He spent just two years at IIT-Delhi before moving to MIT to study physics.

“I was doing computer science at IIT-Delhi because of social pressures,” Mahajan told Quartz. “I transferred to MIT mainly because I wanted to study physics. The physics department at IIT-Delhi is not that strong in theoretical physics, which is what I wanted to pursue.”

In 2014, the Quacquarelli Symonds world university rankings ranked IIT-Delhi at 235, while MIT had topped the list.

“I had some friends who had gone to MIT right after class 12, and they told me how intellectually inspiring the place was,” he explained. “In contrast, much to my disappointment, I found the academic environment at IIT-Delhi to be quite depressing because two years of rigorous preparation for the JEE in classes 11 and 12 disillusions a lot of students.”

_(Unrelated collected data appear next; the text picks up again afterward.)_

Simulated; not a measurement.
{"formula": "Mg2AlTaN4", "space_group": "Pmn2_1", "property": "piezoelectric response", "method": {"name": "r²SCAN, from the Berry phases and stresses of strained cells, the Born charges and the vibrations at Γ, at 0 K", "program": "dft", "known_error": "In our tests of r²SCAN on three crystals like wurtzite, d₃₃ was 2 to 20% from the measured one, and a soft crystal's coefficients, or those whose electrons' and atoms' parts largely cancel, can be much further off."}, "notes": ["The coefficients are the independent ones of one domain, in Voigt's notation, with x along a and y in the plane of a and b. e is for a held strain, and d for a free crystal. Both change sign in the inverted crystal.", "The values leave out spin–orbit coupling.", "The remaining notes are on the crystal's structure and ground state.", "The gap in r²SCAN is typically 20 to 30% too narrow, by our tests."], "structure": {"cell": {"a": 6.572, "b": 5.822, "c": 5.156}, "sites": [["Mg", "4b", 0.2498, 0.1669, 0], ["Al", "2a", 0, 0.3327, 0.4915], ["Ta", "2a", 0, 0.6586, 0.9934], ["N", "2a", 0, 0.3492, 0.1252], ["N", "2a", 0, 0.6388, 0.6194], ["N", "4b", 0.2466, 0.1827, 0.589]], "relaxed_in": "r²SCAN", "starting_structure": "a calculated one from the Alexandria database"}, "values": {"largest_longitudinal_e_C_per_m2": 1.66, "largest_longitudinal_d_pC_per_N": 15.3, "largest_shear_d_pC_per_N": 16.9, "size_of_hydrostatic_d_pC_per_N": 4.1, "largest_longitudinal_g_mV_m_per_N": 122, "largest_thickness_coupling_k2_percent": 13.4, "largest_shear_thickness_coupling_k2_percent": 15.3, "largest_clamped_film_e31f_C_per_m2": 1.48, "largest_harvesting_figure_GPa": 20.1, "e_C_per_m2": {"e15": 0.21, "e24": 0.2, "e31": 0.52, "e32": 0.51, "e33": -1.66}, "d_pC_per_N": {"d15": 2.5, "d24": 2.4, "d31": 5.1, "d32": 6.1, "d33": -15.3}, "elastic_constants_GPa": {"C11": 286, "C12": 111, "C13": 105, "C22": 266, "C23": 109, "C33": 187, "C44": 85.2, "C55": 84.2, "C66": 61.0}}, "ground_state": {"method": "r²SCAN", "program": "dft", "energy_above_hull_meV_per_atom": 54, "magnetic_order": "none"}, "notes_on_the_results": {"notes": ["The longitudinal e is largest in size along c, at −1.66 C/m². Of that, +0.61 comes from the electrons with the atoms held, and −2.27 from the atoms' shifts.", "A plate's most nearly longitudinal thickness vibration has a coupling k² of up to 13.4%, with the plate's normal along c. Along it, the static permittivity with the cell held is 10.7, and the stiffness against stretching is 187 GPa. A shear thickness vibration's k² is up to 15.3%, with the normal along (x, y, z) = (0.00, 0.56, 0.83). Its motion is along (x, y, z) = (0.00, 0.76, −0.65), with an e of 0.95 C/m² in size and a stiffness at zero field of 58.3 GPa. The static permittivity along that normal is 9.7.", "In a film that its substrate holds in the plane, the transverse coefficient e₃₁,f, which is the charge on its faces for a stretch in the plane, is up to 1.48 C/m² in size, with the film's normal along c. With that normal, e₃₁,f is +1.48 C/m² for a stretch along (x, y, z) = (0.00, 1.00, 0.00), against +1.45 for one across that. Of the +1.48, −0.82 comes from the electrons with the atoms held, and +2.30 from the atoms' shifts. The harvesting figure e₃₁,f²/ε is up to 20.1 GPa, with the normal along c, where the film's relative permittivity is 12.3.", "In size, the largest longitudinal d is 15.3 pC/N, along c. The largest voltage coefficient g of a plate with electrodes on its faces, which is d over the free crystal's permittivity, both along its normal, is 122 mV m/N, along c. The largest shear coefficient of any cut is 16.9 pC/N in size, with the field along (x, y, z) = (0.00, 0.56, 0.83), and the shear in a plane that contains the field. The hydrostatic coefficient, which is the polarisation that an equal pressure on all sides gives, is 4.1 pC/N in size. For a field along the polar axis, in whichever sense gives the larger result, the least of the three principal strain coefficients is −6.1 pC/N."]}, "run_times": {"this_property": ["r²SCAN DFPT Γ-point phonons, permittivity and Born charges with their ground state (16 atoms, 48 k-points, further k-points of its own for the field's response): 31 s on 16 vCPUs (Intel Xeon).", "r²SCAN single point with Berry-phase polarisation, 7 runs (16 atoms, 100 k-points): 23 to 38 s each on 4 vCPUs (Intel Xeon), summing to 3.5 min.", "Together these used 22 vCPU-minutes."]}}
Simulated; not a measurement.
{"formula": "BaMgCoF6", "space_group": "C2/c", "property": "magnetic ordering temperature, exchange couplings and magnons", "method": {"name": "r²SCAN+U (U = 2.3 eV on Co) fit to collinear orders' energies, with a classical Monte Carlo", "program": "The DFT code and UppASD 6.0.2", "known_error": "On oxides and fluorides with a U it was mostly too low, and came within a quarter of the measured ordering temperature for 7 of 9 in our first test but only 1 of 11 in a second, where it gave 0.1 to 2 times the measured one, and it was far too high for a ferromagnetic iodide."}, "notes": ["These values belong to the calculated collinear order, which may well not be the real one, and another order would have others.", "The couplings are from the energies of collinear orders, with the relaxed crystal held. 15 runs were made, in cells of up to 36 atoms. The k-meshes have 15 to 30 points.", "The model leaves out anisotropy, which can hold a collinear order against a small gain.", "The Curie–Weiss temperature is much rougher than an ordering temperature, and can have the wrong sign where couplings compete.", "A coupling's neighbours are the number of such pairs that an atom of its first site has, on average.", "With the same couplings, quantum spins S would have mean-field and Curie–Weiss temperatures (S + 1)/S times as large as these classical ones.", "With a U the couplings and magnons may still be too strong. Classical spins order too low, which can hide that in the temperature.", "The remaining notes are on the crystal's structure and ground state.", "The crystal's structure is within 0.1 Å of space group P-31c.", "In our tests on five chlorides and bromides, the gap in r²SCAN with a U was up to 1.5 eV too narrow. We have tested no fluoride, whose gap may be several eV too narrow.", "r²SCAN+U can choose the wrong magnetic order, or give one to a crystal that really has none.", "With a U, an order of the d orbitals can distort a crystal far more than it really does."], "caution": "Some of these results are doubtful; see the notes after them.", "structure": {"cell": {"a": 5.33, "b": 9.277, "c": 11.127, "beta": 90.07}, "sites": [["Ba", "4a", 0, 0, 0], ["Mg", "4e", 0, 0.3344, 0.25], ["Co", "4e", 0, 0.667, 0.25], ["F", "8f", 0.1167, 0.4964, 0.3524], ["F", "8f", 0.1815, 0.1906, 0.3508], ["F", "8f", 0.1936, 0.1864, 0.8503]], "relaxed_in": "r²SCAN+U (U = 2.3 eV on Co)", "starting_structure": "a calculated one from the Alexandria database"}, "values": {"curie_temperature_K": null, "mean_field_temperature_K": null, "curie_weiss_temperature_K": -0.21, "model_keeps_the_order": false, "magnon_bandwidth_meV": null, "mean_spins_with_what_they_induce_μB": {"Co": 3.0}, "chief_couplings": [{"pair": "Co–Co", "distance_Å": 5.33, "neighbours": 2, "J_meV": 0.0}, {"pair": "Co–Co", "distance_Å": 5.35, "neighbours": 4, "J_meV": -0.01}, {"pair": "Co–Co", "distance_Å": 6.36, "neighbours": 6, "J_meV": 0.0}, {"pair": "Co–Co", "distance_Å": 8.3, "neighbours": 2, "J_meV": -0.01}]}, "ground_state": {"method": "r²SCAN+U", "program": "dft", "energy_above_hull_meV_per_atom": 30, "magnetic_order": "ferromagnetic", "kind_of_order_is_decided_in_this_method": false}, "notes_on_the_results": {"notes": ["They are fitted to E = −Σ J e·e over pairs of unit vectors, so a positive J favours parallel spins. There are 6 couplings, out to 8.3 Å, which take in those of longer bonds. The fit misses the energies by 0.00 meV per spin, where those energies span 0.06 meV per spin. One of the orders lies 0.06 meV per spin below the calculated order.", "All of one atom's couplings add up to: Co −0.05 meV.", "Cooled in UppASD, the model ends in another collinear order, 0.06 meV per spin below this order. In that state the Co–Co pairs at 5.35 Å that are parallel in this order have a mean cosine of −1.00, and the Co–Co pairs at 8.30 Å that are parallel in this order have a mean cosine of −1.00.", "In a classical Monte Carlo (UppASD) the cooled state orders at 0.20 K, against 0.26 K in mean field. Since that state isn't the collinear order that was calculated, neither of its temperatures is given as a value.", "The remaining notes are on the crystal's structure and ground state.", "The crystal's relaxation began in space group P-31c with 18 atoms in the primitive cell, and didn't keep that symmetry.", "The magnetic order is undecided, since the lowest states are too close to rank with confidence."]}, "run_times": {"this_property": ["r²SCAN+U single point, 2 runs (18 atoms, 30 k-points, spin-polarised): 17 to 21 s each on 4 vCPUs (AMD EPYC).", "r²SCAN+U single point, 13 runs (36 atoms, spin-polarised): from 10 s to 23 s (both of those: 20 k-points) on 16 vCPUs (AMD EPYC), summing to 3.5 min.", "UppASD, classical Heisenberg Monte Carlo temperature scan with the model's ground state (2 spins and 14 couplings per cell, supercells of some thousands of spins): 20 s on 16 vCPUs (Intel Xeon).", "Together these used 64 vCPU-minutes."]}}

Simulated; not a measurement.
{"formula": "RbGdCl4", "space_group": "P2/c", "property": "refractive index and optical absorption", "method": {"name": "r²SCAN+rVV10 by independent particles, moved to HSE06's gap, without excitons, local fields, phonons or spin–orbit coupling", "program": "dft", "known_error": "We have no test on magnets, and in our tests on 54 other crystals with direct gaps over 1.2 eV, it missed the refractive index measured below the gap by 3% on average."}, "notes": ["In a magnet one shift for all transitions is crude, and those within an ion's own shell, which colour many such crystals, are missing. r²SCAN+rVV10 misplaces the f levels of Gd, so the transitions from or to them are unreliable.", "The onsets rest on HSE06's gap, which is too narrow in such halides, and leave out excitons, which lower a real edge and so take back part of that error. In our tests on five, that gap lay from 1.5 eV under the measured edge of absorption to 0.3 above it.", "The remaining notes are on the crystal's structure and ground state.", "The gap of a halide in r²SCAN+rVV10 is typically 25 to 35% too narrow, by our tests.", "r²SCAN+rVV10 can choose the wrong magnetic order, or give one to a crystal that really has none."], "caution": "The crystal's structure or ground state is in some doubt; see the notes after the results.", "values": {"refractive_index_at_long_wavelengths": 1.62, "electronic_permittivity": 2.63, "refractive_index_at_589_nm": 1.64, "refractive_index_at_589_nm_by_polarisation": {"at 18° from c": 1.62, "along b": 1.64, "at 27° from a": 1.66}, "birefringence_at_long_wavelengths": 0.037, "birefringence_at_589_nm": 0.04, "abbe_number": 55, "onset_of_direct_absorption_at_1_per_μm_eV": 6.27, "onset_above_band_gap_eV": 0.17, "onset_of_direct_absorption_at_10_per_μm_eV": 7.62, "direct_absorption_at_589_nm_per_μm": 0, "efficiency_of_an_ideal_solar_cell_0.5_μm_thick_by_direct_absorption_percent": 0.0}, "structure": {"cell": {"a": 7.359, "b": 7.266, "c": 7.193, "beta": 99.08}, "sites": [["Rb", "2e", 0, 0.2315, 0.25], ["Gd", "2f", 0.5, 0.6746, 0.25], ["Cl", "4g", 0.2689, 0.0797, 0.6094], ["Cl", "4g", 0.282, 0.4331, 0.0022]], "relaxed_in": "r²SCAN+rVV10", "starting_structure": "a calculated one, made by putting other elements into a structure from the Materials Project or the Crystallography Open Database and relaxing it with the learned potential PET-OMat"}, "ground_state": {"method": "r²SCAN+rVV10", "program": "dft", "energy_above_hull_meV_per_atom": 63, "magnetic_order": "antiferromagnetic", "kind_of_order_is_decided_in_this_method": false}, "notes_on_the_results": {"notes": ["Every transition is moved up by 2.26 eV, which makes the least direct gap 6.16 eV, as in HSE06. The band gap in HSE06 is 6.10 eV, and without phonons nothing is absorbed between the two.", "The transition across r²SCAN+rVV10's least direct gap, at Γ, is forbidden or nearly so: its Kane energy 2|p|²/m is under 0.01 eV. The first transition at that point whose mean Kane energy is 1 eV or more lies 2.18 eV higher.", "The polarisations' onsets lie close together: their spread, from where one reaches 1 per μm to where all do, is 0.02 eV.", "Up to 13 eV, the mean ε₂, smoothed by 0.1 eV, has peaks of 0.38 at 6.5 eV, 1.6 at 7.9 eV, 2.6 at 8.8 eV and 3.4 at 10.8 eV.", "The remaining notes are on the crystal's structure and ground state.", "The crystal's relaxation moved far from the starting structure.", "Another structure of this formula, one built by analogy with a form of NaGdCl₄, in space group P-1, lies 46 meV per atom below the crystal.", "The magnetic order is undecided, since the lowest states are too close to rank with confidence."]}, "run_times": {"this_property": ["HSE06 single point with band energies (12 atoms, 16 k-points, bands at 4 k-points, spin-polarised): 20 s on 16 vCPUs (AMD EPYC 9R45).", "r²SCAN+rVV10 single point with independent-particle optics (12 atoms, 96 k-points, 48-point k-mesh for the optics, 146 bands, k·p interpolation between the k-points, spin-polarised): 1.8 min on 16 vCPUs (Intel Xeon).", "r²SCAN+rVV10 single point with independent-particle optics (12 atoms, 96 k-points, 1 k-point for the optics, 56 empty bands, spin-polarised): 2.0 min on 16 vCPUs (Intel Xeon).", "Together these used 65 vCPU-minutes."]}}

Mahajan is now at Stanford University pursuing a PhD in theoretical physics, focussing on string theory and the black hole information puzzle.

2007 – Achin Bansal

Bansal is the first student from the Punjab school education board to top the IIT-JEE. The son of a paediatrician, he went to a school built in the memory of his grandfather in Kotkapura, a small Punjab town once known for its prolific cotton crop. He then attended coaching classes in Kota.

With a scholarship from the Punjab government, Bansal read for a degree in computer science at IIT-Bombay and currently works as an associate at Morgan Stanley, Mumbai. His job, according to his LinkedIn profile, includes looking at the valuation of financial derivatives.

2008 – Shitikanth Kashyap

When the results of JEE were announced in 2008, Kashyap fled his hometown Patna and went to Mumbai. The reticent topper just couldn’t deal with all the attention he was getting from the media and politicians.

“My house is no longer the normal place I lived in all these years,” Kashyap complained less than a week after the IIT-JEE results were announced. Several cram schools wanted to make him their brand ambassador and bugged him relentlessly, even as politicians apparently fell over each other to “felicitate” him.

Kashyap studied computer science at IIT-Kanpur. In July 2008, he also won the gold medal at the 39th International Physics Olympiad, but he was already famous after his IIT-JEE exploits. Kashyap is now at Canada’s University of Waterloo, where he is completing a PhD in quantum computing.

2009 – Nitin Jain

Like Shrivastava in 2005, Jain had also topped AIEEE along with IIT-JEE and then went to study at IIT-Delhi.

While in college, Jain received a death threat via email reportedly after he published a book called The Secret of my Success. The book had alleged that a few coaching institutes in India had misused his name for commercial interests.

Jain had then said that FIIT JEE, an institute he trained at, had forced him to write a letter praising the institute, while another Delhi-based cram school, Aakash Institute, had claimed credit for his success. Following the allegations, the government had asked the Central Bureau of Investigation to step in.

Jain, also a gold medalist at the international olympiad on astronomy and astrophysics in 2010, currently lives in Dublin, Ireland.

2010 

 Anumula Jithendar Reddy

Reddy had no plans to study engineering until he completed his class 10. It was only after his parents shifted him to Hyderabad from Warangal, a town in Andhra Pradesh, that he started to focus on preparing for the JEE exam.

The son of a professor at the National Institute of Technology, went on to study electrical engineering at IIT-Bombay.

While very little is publicly available about what Reddy is doing now, he had—immediately after he topped the JEE—said that he wanted to go to Stanford University to take up research in physics and turn to academics after his graduation.